If I were shut in a weird dimly-lit mansion in real life I would surely die, but in The Tartarus Key I can solve its puzzles at my leisure. I appreciate that, while The Tartarus Key could have slapped its locked room traps together with no real overall theming, or plopped a Mr. X-esque brute to chase me around, the devs instead elected to cloak it all in a Technicolour Dreamcoat of lovely horror tropes that create the feeling that maybe you could be scared at some point.
Being tropey is a fine line to walk. It's true that deploying a lot of tropes badly can come off as tired, but by the same token, the idea that an audience should never be able to predict what happens is how we got season eight of Game Of Thrones, an ending so unpopular that it completely memory-holed the previous seven seasons of a TV show that was once the most popular thing on God's earth. Now nobody talks about it ever.
The Tartarus Key is a wholly unoriginal text, but whenever you walk into a new area of the mansion, your brain is passively exposed to something you recognise from a horror trope, or a slightly budget thriller, or a Resident Evil game. Ooh, special doors with coded keys! An observatory room focused on constellations with Latin names, and chairs that you can easily imagine were only just vacated by a group of sinister Georgian naturalists with pointy shoes and white stockings (and also they worship the devil).
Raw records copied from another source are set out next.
Relaxed structures from a DFT study of an adlayer of atomic P on Al/Co-terminated CoAl(110)

They can include metastable forms and reference structures, such as a clean host or a free molecule. Learned potentials proposed many of the starting structures, and made any amorphous part.

A slab (Al32Co32P), relaxed in rev-vdW-DF2 with the first 32 atoms held:
65
Lattice="9.8332 0 0 -3.2777 9.2708 0 0 0 22.5" pbc="T T F"
Al 0 0 6
Co 2.458 0 6
Al 4.917 0 6
Co 7.375 0 6
Co -0.819 2.318 6
Al 1.639 2.318 6
Co 4.097 2.318 6
Al 6.555 2.318 6
Al -1.639 4.635 6
Co 0.819 4.635 6
Al 3.278 4.635 6
Co 5.736 4.635 6
Co -2.458 6.953 6
Al 0 6.953 6
Co 2.458 6.953 6
Al 4.917 6.953 6
Co 0.819 1.159 8.007
Al 3.278 1.159 8.007
Co 5.736 1.159 8.007
Al 8.194 1.159 8.007
Al 0 3.477 8.007
Co 2.458 3.477 8.007
Al 4.917 3.477 8.007
Co 7.375 3.477 8.007
Co -0.819 5.794 8.007
Al 1.639 5.794 8.007
Co 4.097 5.794 8.007
Al 6.555 5.794 8.007
Al -1.639 8.112 8.007
Co 0.819 8.112 8.007
Al 3.278 8.112 8.007
Co 5.736 8.112 8.007
Al 0 0 10.007
Al 4.917 0 10.027
Co 7.363 0.009 10.011
Al 1.633 2.322 10.013
Co 4.109 2.31 10.011
Al 6.56 2.325 10.011
Co 9.008 2.319 9.997
Al -1.639 4.635 10.024
Co 0.816 4.641 9.997
Al 3.278 4.635 10.007
Co 5.739 4.63 9.997
Al -0.005 6.946 10.011
Al 4.923 6.949 10.013
Co -2.452 6.952 9.997
Co 2.446 6.961 10.011
Co -0.808 9.262 10.011
Co 0.797 1.154 11.929
Co 2.455 3.499 11.929
Co 7.363 3.459 11.946
Co -0.807 5.811 11.946
Co 4.1 5.772 11.929
Co 5.758 8.117 11.929
Co 5.721 1.138 12.033
Co 0.834 8.133 12.033
Al 3.203 1.212 12.114
Al 0 3.477 12.132
Al 6.556 5.794 12.132
Al 3.352 8.059 12.114
Al 8.197 1.147 12.153
Al 4.905 3.475 12.153
Al 1.651 5.795 12.153
Al -1.642 8.124 12.153
P 4.917 0 13.671

A slab (Al32Co32P), relaxed in rev-vdW-DF2 with the first 32 atoms held:
65
Lattice="9.8332 0 0 -3.2777 9.2708 0 0 0 22.5" pbc="T T F"
Al 0 0 6
Co 2.458 0 6
Al 4.917 0 6
Co 7.375 0 6
Co -0.819 2.318 6
Al 1.639 2.318 6
Co 4.097 2.318 6
Al 6.555 2.318 6
Al -1.639 4.635 6
Co 0.819 4.635 6
Al 3.278 4.635 6
Co 5.736 4.635 6
Co -2.458 6.953 6
Al 0 6.953 6
Co 2.458 6.953 6
Al 4.917 6.953 6
Co 0.819 1.159 8.007
Al 3.278 1.159 8.007
Co 5.736 1.159 8.007
Al 8.194 1.159 8.007
Al 0 3.477 8.007
Co 2.458 3.477 8.007
Al 4.917 3.477 8.007
Co 7.375 3.477 8.007
Co -0.819 5.794 8.007
Al 1.639 5.794 8.007
Co 4.097 5.794 8.007
Al 6.555 5.794 8.007
Al -1.639 8.112 8.007
Co 0.819 8.112 8.007
Al 3.278 8.112 8.007
Co 5.736 8.112 8.007
Co 2.458 0 10.006
Co 7.375 0 10.005
Al 9.828 0.007 10.047
Co -0.799 2.346 9.967
Al 1.659 2.324 10.004
Co 4.13 2.295 10.022
Al 6.564 2.315 10.046
Co 0.819 4.635 9.988
Al 3.28 4.616 10.002
Co 5.736 4.635 10.006
Al -1.64 4.656 10.003
Al -0.02 6.948 10.003
Co 2.438 6.925 9.967
Al 4.908 6.955 10.047
Co 7.342 6.976 10.022
Al 1.644 9.263 10.048
Co 0.902 1.208 11.934
Co 2.495 3.45 11.938
Co 7.395 3.571 11.933
Co 4.077 5.699 11.934
Co -0.856 5.82 11.938
Co 0.737 8.062 11.934
Al 8.338 1.363 12.009
Al 3.134 7.906 12.011
Al 3.335 1.141 12.145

When you walk into a library stocked with books about murderers, adjacent to a room full of biblical sculptures, you're almost more surprised that John Malkovich isn't in the corner playing an art-themed serial killer than you would be if he were actually there.
This all plays into how The Tartarus Key builds up its own slightly weird, quite meta story, but it also gives your brain a little fun horror nostalgia bath. It creates the feeling of being scary, as if there might be a jumpscare coming, but without actually deploying any. The game evokes some of the most popular genre pieces of the last 30 years, from obvious pulls like Resi, Saw or the Texas Chainsaw Massacre to weirder ones that get a bit into spoiler territory. Even the cast play into this: you've got your arrogant rich guy, a nervous bookish professor, a down-on-her-luck ex cop, the wildcard doctor... It's a who's who of 'who's your favourite horror trope character?', and it's great.
The fact that all this is in service to some difficult and very minimally signposted puzzles just makes me like it more, to be honest.